Hermetically sealed, the JVP Haggadah is a didactic counter-narrative transforming the traditional text into a statement for Palestinian national rights and liberation. As a political document, readers of contemporary haggadot will instantly recognize it as part of a continuum. Of much interest is the attempt to make the intersection between radical Jewish values and Palestinian lives. Indeed, it would be useful to compare it to the original Freedom Seder from 1969 put together by Arthur Waskow in the wake of the assassination of Reverend Martin Luther King. You can read the Freedom Seder here. In both haggadot, the Passover story is meant to throw a critical and moral perspective on contemporary politics, highlighting universal norms of peace and justice.
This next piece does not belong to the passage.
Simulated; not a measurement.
{"formula": "Ba3MoO6", "space_group": "P2_1/c", "property": "phonon spectrum", "method": {"name": "harmonic phonons by finite displacements in r²SCAN", "program": "Our DFT code for the forces and phonopy 4.13 for the interpolation, with our own scripts for the force constants and sums", "known_error": "In our tests of r²SCAN, 11 of 136 crystals with a measured structure had an imaginary mode, and in 7 crystals whose lowest mode was at 20i to 73i cm⁻¹, VASP's lay within 9 cm⁻¹ of it."}, "notes": ["The force constants are from frozen waves at 8 distinct wavevectors, on a superlattice that is at least 12 Å across.", "The LO–TO splitting is from Born charges and ε∞ found by perturbation theory in our DFT code with r²SCAN.", "The zone's boundary is listed only where a wave doubles the cell.", "The dispersion's lines are in the reciprocal axes of the conventional cell, and run from Γ up to the wave that doubles the primitive cell. A point with * is interpolated, which is least sure for the lowest branches, and can make a real mode imaginary. At ζ = 0 the longitudinal modes have their shift for that direction.", "A negative frequency is an imaginary one.", "Wavevectors q are in the reciprocal axes of the conventional cell.", "The remaining notes are on the crystal's structure and ground state.", "The gap in r²SCAN is typically 20 to 30% too narrow, by our tests."], "caution": "Some of these results are doubtful; see the notes after them.", "structure": {"cell": {"a": 6.138, "b": 6.291, "c": 10.621, "beta": 124.56}, "sites": [["Ba", "2a", 0, 0, 0], ["Ba", "4e", 0.259, 0.0399, 0.7477], ["Mo", "2d", 0.5, 0, 0.5], ["O", "4e", 0.2007, 0.0384, 0.2911], ["O", "4e", 0.2896, 0.6749, 0.0413], ["O", "4e", 0.3901, 0.251, 0.0583]], "relaxed_in": "r²SCAN", "starting_structure": "a calculated one from the Alexandria database"}, "values": {"has_imaginary_modes": true, "most_imaginary_frequency_cm-1": -37, "most_imaginary_at": "q = (1/2, 0, 0)", "highest_frequency_cm-1": 754, "optical_frequencies_at_gamma_cm-1": [55, 58, 62, 69, 75, 81, 83, 84, 90, 92, 96, 100, 110, 111, 112, 114, 120, 120, 129, 139, 151, 151, 151, 156, 157, 192, 196, 207, 211, 217, 218, 242, 273, 308, 318, 324, 348, 351, 378, 394, 399, 403, 407, 409, 436, 463, 467, 476, 487, 489, 495, 511, 511, 540, 596, 752, 754], "frequencies_at_zone_boundary_cm-1": {"q = (1/2, 0, 0)": [-37, 18, 45, 48, 58, 64, 68, 72, 73, 78, 79, 80, 98, 99, 109, 110, 116, 122, 125, 138, 140, 144, 148, 152, 155, 156, 160, 161, 188, 193, 202, 203, 226, 234, 250, 257, 326, 328, 331, 337, 381, 384, 396, 403, 409, 415, 425, 430, 480, 484, 490, 494, 503, 503, 508, 512, 654, 662, 749, 749], "q = (0, 1/2, 1/2)": [-30, -30, 56, 56, 60, 60, 68, 68, 69, 69, 82, 82, 104, 104, 116, 116, 121, 121, 134, 134, 139, 139, 144, 144, 156, 156, 161, 161, 192, 192, 212, 212, 229, 229, 265, 265, 327, 327, 340, 340, 388, 388, 396, 396, 399, 399, 421, 421, 487, 487, 489, 489, 502, 502, 513, 513, 658, 658, 749, 749], "q = (1/2, 1/2, 0)": [21, 21, 51, 51, 59, 59, 64, 64, 68, 68, 76, 76, 93, 93, 98, 98, 120, 120, 125, 125, 142, 142, 148, 148, 156, 156, 167, 167, 192, 192, 213, 213, 226, 226, 251, 251, 340, 340, 357, 357, 366, 366, 392, 392, 415, 415, 426, 426, 475, 475, 487, 487, 522, 522, 527, 527, 610, 610, 751, 751], "q = (0, 0, 1/2)": [34, 34, 40, 40, 62, 62, 78, 78, 85, 85, 87, 87, 94, 94, 104, 104, 111, 111, 116, 116, 137, 137, 147, 147, 153, 153, 163, 163, 199, 199, 210, 210, 214, 214, 263, 263, 319, 319, 342, 342, 390, 390, 395, 395, 404, 404, 422, 422, 470, 470, 490, 490, 498, 498, 514, 514, 645, 645, 752, 752], "q = (1/2, 1/2, 1/2)": [38, 38, 44, 44, 57, 57, 67, 67, 76, 76, 78, 78, 91, 91, 95, 95, 102, 102, 123, 123, 131, 131, 151, 151, 153, 153, 167, 167, 202, 202, 202, 202, 223, 223, 246, 246, 337, 337, 343, 343, 378, 378, 401, 401, 404, 404, 431, 431, 468, 468, 484, 484, 517, 517, 537, 537, 598, 598, 752, 752], "q = (0, 1/2, 0)": [40, 40, 48, 48, 55, 55, 65, 65, 70, 70, 84, 84, 94, 94, 116, 116, 122, 122, 134, 134, 135, 135, 147, 147, 148, 148, 172, 172, 190, 190, 210, 210, 232, 232, 259, 259, 337, 337, 341, 341, 376, 376, 397, 397, 411, 411, 418, 418, 476, 476, 495, 495, 508, 508, 514, 514, 644, 644, 749, 749], "q = (1/2, 0, 1/2)": [46, 46, 48, 48, 52, 52, 64, 64, 74, 74, 87, 87, 92, 92, 106, 106, 116, 116, 129, 129, 137, 137, 148, 148, 154, 154, 166, 166, 188, 188, 214, 214, 220, 220, 253, 253, 326, 326, 346, 346, 379, 379, 394, 394, 420, 420, 424, 424, 486, 486, 490, 490, 494, 494, 517, 517, 646, 646, 750, 750]}, "dispersion_cm-1": {"(ζ, 0, 0)": {"ζ = 0": [0, 0, 0, 58, 58, 62, 69, 75, 81, 83, 86, 90, 96, 100, 102, 110, 112, 113, 114, 120, 129, 139, 141, 151, 151, 151, 156, 187, 192, 196, 207, 212, 217, 218, 242, 273, 308, 319, 345, 351, 378, 394, 396, 399, 403, 407, 409, 436, 464, 467, 487, 489, 492, 511, 511, 540, 596, 665, 751, 754], "ζ = 1/4*": [14, 30, 45, 46, 53, 59, 71, 74, 78, 79, 87, 91, 98, 99, 101, 113, 113, 116, 122, 124, 135, 135, 139, 148, 148, 160, 161, 181, 190, 202, 204, 211, 218, 222, 250, 265, 315, 322, 336, 349, 380, 381, 394, 399, 408, 417, 418, 430, 473, 475, 489, 491, 497, 509, 512, 519, 629, 660, 751, 753], "ζ = 1/2": [-37, 18, 45, 48, 58, 64, 68, 72, 73, 78, 79, 80, 98, 99, 109, 110, 116, 122, 125, 138, 140, 144, 148, 152, 155, 156, 160, 161, 188, 193, 202, 203, 226, 234, 250, 257, 326, 328, 331, 337, 381, 384, 396, 403, 409, 415, 425, 430, 480, 484, 490, 494, 503, 503, 508, 512, 654, 662, 749, 749]}, "(0, ζ, 0)": {"ζ = 0": [0, 0, 0, 55, 58, 64, 69, 75, 81, 83, 84, 91, 92, 96, 100, 110, 111, 114, 120, 120, 129, 138, 139, 151, 151, 154, 157, 183, 194, 196, 209, 211, 217, 218, 245, 273, 318, 324, 346, 348, 378, 383, 394, 399, 403, 407, 409, 436, 463, 476, 483, 489, 495, 511, 511, 540, 596, 661, 751, 754], "ζ = 1/4*": [27, 33, 51, 54, 57, 60, 64, 66, 81, 84, 84, 88, 89, 98, 100, 109, 113, 115, 125, 127, 131, 141, 141, 150, 152, 155, 158, 180, 191, 194, 212, 213, 220, 229, 250, 268, 324, 329, 344, 356, 364, 387, 395, 400, 406, 407, 410, 430, 468, 481, 483, 494, 499, 508, 516, 531, 610, 659, 750, 753], "ζ = 1/2": [40, 40, 48, 48, 55, 55, 65, 65, 70, 70, 84, 84, 94, 94, 116, 116, 122, 122, 134, 134, 135, 135, 147, 147, 148, 148, 172, 172, 190, 190, 210, 210, 232, 232, 259, 259, 337, 337, 341, 341, 376, 376, 397, 397, 411, 411, 418, 418, 476, 476, 495, 495, 508, 508, 514, 514, 644, 644, 749, 749]}, "(0, 0, ζ)": {"ζ = 0": [0, 0, 0, 58, 58, 62, 69, 75, 81, 83, 87, 90, 96, 100, 101, 110, 112, 112, 114, 120, 120, 139, 151, 151, 151, 153, 156, 184, 192, 196, 207, 211, 217, 222, 242, 273, 308, 324, 348, 351, 378, 386, 394, 399, 403, 407, 409, 436, 467, 468, 487, 489, 493, 511, 511, 540, 596, 662, 751, 754], "ζ = 1/4*": [20, 22, 47, 48, 54, 61, 71, 76, 78, 84, 85, 96, 98, 99, 102, 106, 111, 112, 117, 118, 126, 139, 147, 149, 152, 153, 157, 177, 195, 199, 208, 209, 215, 219, 250, 271, 311, 323, 343, 348, 384, 389, 394, 398, 403, 406, 412, 432, 468, 470, 488, 489, 495, 507, 511, 526, 617, 659, 751, 753], "ζ = 1/2": [34, 34, 40, 40, 62, 62, 78, 78, 85, 85, 87, 87, 94, 94, 104, 104, 111, 111, 116, 116, 137, 137, 147, 147, 153, 153, 163, 163, 199, 199, 210, 210, 214, 214, 263, 263, 319, 319, 342, 342, 390, 390, 395, 395, 404, 404, 422, 422, 470, 470, 490, 490, 498, 498, 514, 514, 645, 645, 752, 752]}}, "density_of_states": {"bin_width_cm-1": 40, "percent_of_modes": [3, 13, 13, 14, 7, 7, 3, 0, 6, 6, 7, 3, 9, 1, 0, 2, 2, 0, 3], "percent_imaginary": 0.6}, "mean_frequency_cm-1": null, "zero_point_energy_meV_per_atom": null, "vibrational_entropy_J_per_K_mol_atoms": null, "isochoric_heat_capacity_J_per_K_mol_atoms": null}, "ground_state": {"method": "r²SCAN", "program": "our DFT code", "energy_above_hull_meV_per_atom": 23, "magnetic_order": "none"}, "notes_on_the_results": {"notes": ["There are imaginary modes at 2 of the 8 wavevectors that were calculated. The lowest calculated mode is 37i cm⁻¹ at q = (1/2, 0, 0). It has 69% of its kinetic energy on Ba and 31% on O. O moves furthest. So the crystal would distort at 0 K, unless zero-point motion prevents it. Heat can make such a structure stable, which harmonic phonons can't show.", "The optical frequencies at Γ are without the shift of the longitudinal modes, which takes none above the highest.", "The sums over the modes don't count as values, since they need every mode to be real. With every imaginary mode, which is 0.6% of all, taken as a real one of the same size, the sums over the zone give a mean frequency of 265 cm⁻¹, a zero-point energy of 49.3 meV per atom, and at 298 K an entropy of 28.8 and a heat capacity of 21.0 J/(K·mol of atoms). The lowest gap in the spectrum runs from 234 to 242 cm⁻¹."]}, "run_times": {"this_property": ["Our DFT code, r²SCAN single point (20 atoms, 64 k-points): 34 s on 4 vCPUs (AMD EPYC).", "Our DFT code, r²SCAN single point, 145 runs: from 10 s (20 atoms, 64 k-points) to 38 s (40 atoms, 32 k-points) on 16 vCPUs (AMD EPYC), summing to 57 min.", "Our DFT code, r²SCAN DFPT permittivity and Born charges with their ground state (20 atoms, 48 k-points, further k-points of its own for the field's response): 84 s on 4 vCPUs (Intel Xeon Platinum 8375C).", "phonopy, phonon spectrum and thermal properties from given force constants (20 atoms): 15 s on 4 vCPUs (Intel Xeon).", "phonopy, phonon density of states from given force constants (20 atoms): 5 s on 4 vCPUs (Intel Xeon).", "phonopy, phonon dispersion from given force constants (20 atoms): 2 s on 4 vCPUs (Intel Xeon).", "Together these used 15 vCPU-hours."]}}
alike. The values are free energies. VASP had its PBE-made files, a cubic box of 11 Å and the stated cutoff. Its error is against PySCF with all electrons, and includes those of its frozen cores, its overlapping spheres, its cutoff and its box, and that of PySCF's basis. The box's reached 3.5% in tests with Cs, at 3 eV. VASP's error is given as a percentage only where the all-electron repulsion is over 3 eV. A null is a run that didn't converge or finish, as VASP's may not where its spheres overlap far.", "values": [{"distance_Å": 1.0, "all_electrons_eV": 147.8, "VASP_eV": {"Ge and Sr_sv at 400 eV": 108.7, "Ge_d and Sr_sv at 400 eV": 182.4, "Ge_sv_GW and Sr_sv_GW at 900 eV": 228.3}, "error_in_%": {"Ge and Sr_sv at 400 eV": -26.5, "Ge_d and Sr_sv at 400 eV": 23.4, "Ge_sv_GW and Sr_sv_GW at 900 eV": 54.4}}, {"distance_Å": 1.1, "all_electrons_eV": 98.44, "VASP_eV": {"Ge and Sr_sv at 400 eV": 77.81, "Ge_d and Sr_sv at 400 eV": 119.4, "Ge_sv_GW and Sr_sv_GW at 900 eV": 139.0}, "error_in_%": {"Ge and Sr_sv at 400 eV": -21.0, "Ge_d and Sr_sv at 400 eV": 21.3, "Ge_sv_GW and Sr_sv_GW at 900 eV": 41.2}}, {"distance_Å": 1.2, "all_electrons_eV": 65.89, "VASP_eV": {"Ge and Sr_sv at 400 eV": 56.17, "Ge_d and Sr_sv at 400 eV": 78.13, "Ge_sv_GW and Sr_sv_GW at 900 eV": 84.06}, "error_in_%": {"Ge and Sr_sv at 400 eV": -14.8, "Ge_d and Sr_sv at 400 eV": 18.6, "Ge_sv_GW and Sr_sv_GW at 900 eV": 27.6}}, {"distance_Å": 1.3, "all_electrons_eV": 44.14, "VASP_eV": {"Ge and Sr_sv at 400 eV": 40.64, "Ge_d and Sr_sv at 400 eV": 50.79, "Ge_sv_GW and Sr_sv_GW at 900 eV": 51.45}, "error_in_%": {"Ge and Sr_sv at 400 eV": -7.9, "Ge_d and Sr_sv at 400 eV": 15.1, "Ge_sv_GW and Sr_sv_GW at 900 eV": 16.6}}, {"distance_Å": 1.4, "all_electrons_eV": 29.59, "VASP_eV": {"Ge and Sr_sv at 400 eV": 29.13, "Ge_d and Sr_sv at 400 eV": 32.87, "Ge_sv_GW and Sr_sv_GW at 900 eV": 32.24}, "error_in_%": {"Ge and Sr_sv at 400 eV": -1.5, "Ge_d and Sr_sv at 400 eV": 11.1, "Ge_sv_GW and Sr_sv_GW at 900 eV": 8.9}}, {"distance_Å": 1.5, "all_electrons_eV": 19.84, "VASP_eV": {"Ge and Sr_sv at 400 eV": 20.52, "Ge_d and Sr_sv at 400 eV": 21.3, "Ge_sv_GW and Sr_sv_GW at 900 eV": 20.72}, "error_in_%": {"Ge and Sr_sv at 400 eV": 3.4, "Ge_d and Sr_sv at 400 eV": 7.4, "Ge_sv_GW and Sr_sv_GW at 900 eV": 4.4}}, {"distance_Å": 1.6, "all_electrons_eV": 13.27, "VASP_eV": {"Ge and Sr_sv at 400 eV": 14.16, "Ge_d and Sr_sv at 400 eV": 13.87, "Ge_sv_GW and Sr_sv_GW at 900 eV": 13.57}, "error_in_%": {"Ge and Sr_sv at 400 eV": 6.7, "Ge_d and Sr_sv at 400 eV": 4.5, "Ge_sv_GW and Sr_sv_GW at 900 eV": 2.2}}, {"distance_Å": 1.8, "all_electrons_eV": 5.743, "VASP_eV": {"Ge and Sr_sv at 400 eV": 6.253, "Ge_d and Sr_sv at 400 eV": 5.898, "Ge_sv_GW and Sr_sv_GW at 900 eV": 5.842}, "error_in_%": {"Ge and Sr_sv at 400 eV": 8.9, "Ge_d and Sr_sv at 400 eV": 2.7, "Ge_sv_GW and Sr_sv_GW at 900 eV": 1.7}}, {"distance_Å": 2.0, "all_electrons_eV": 2.099, "VASP_eV": {"Ge and Sr_sv at 400 eV": 2.291, "Ge_d and Sr_sv at 400 eV": 2.189, "Ge_sv_GW and Sr_sv_GW at 900 eV": 2.164}}, {"distance_Å": 2.2, "all_electrons_eV": 0.204, "VASP_eV": {"Ge and Sr_sv at 400 eV": 0.288, "Ge_d and Sr_sv at 400 eV": 0.264, "Ge_sv_GW and Sr_sv_GW at 900 eV": 0.259}}]}, "run_times": ["a free atom's levels in PySCF, in r²SCAN and then Hartree–Fock, to choose its frozen core, 2 runs (1 atoms): 3 s each on 16 vCPUs (AMD EPYC).", "all-electron runs of a free atom in PySCF: a search of its configurations in r²SCAN, and then LDA, PBE0, ωB97M-V, Hartree–Fock, MP2 and CCSD(T), 2 runs (1 atoms): 18 to 34 s each on 16 vCPUs (AMD EPYC).", "all-electron runs of the pair at each distance in PySCF: a search of its configurations in r²SCAN, and then LDA, PBE0, ωB97M-V, Hartree–Fock, MP2 and CCSD(T) (2 atoms): 2,257 s on 32 vCPUs (AMD EPYC).", "a search of the pair's configurations, in all-electron Hartree–Fock in PySCF (2 atoms): 2,361 s on 16 vCPUs (Intel Xeon).", "all-electron r²SCAN single points without spin in PySCF, of the pair and its atoms (2 atoms): 106 s on 16 vCPUs (AMD EPYC)."]}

But note the difference too. In the Freedom Seder, the traditional Jewish argot has been preserved. With the Holocaust and the Civil Rights Movement very much in mind, the Jewish narrative takes on a more universal political dimension. In fact, the story of slavery in Egypt has been highlighted in order to draw the story closer in to the African American experience. In contrast, that narrative barely appears in the JVP Haggadah. With a bare trace here and there, the story of the Egyptian bondage and the Israelite exodus has been lifted out of the document and left behind. There is a strong apologetic core linking the Palestinian nakba to the death of the Egyptian firstborn and to the drowning of the Egyptians at the Sea.
However you might understand it, “the Jewish perspective” has been eclipsed by the narrative of Palestine, the critical perspective unrelentingly turned in against the State of Israel. You can read the 2015 online edition here; and the 2016 edition here. The latter includes a new preface, invoking intersectionality, Black Lives Matter, and an expression of “fierce righteous rage.” For some perspective, Shaul Magid reminds me about the savage critique of the Freedom Seder penned by Robert Alter in Commentary, back in 1971. I’m trying to find a link, but for now here are readers responding to that issue in Commentary on “Revolutionism and the Jews,” where the same tensions between tradition and politics, universalism and particularism, rightwing Jews and leftwing Jews are brought to the fore. What critics of the Freedom Seder missed is how much traditional content was maintained in the text.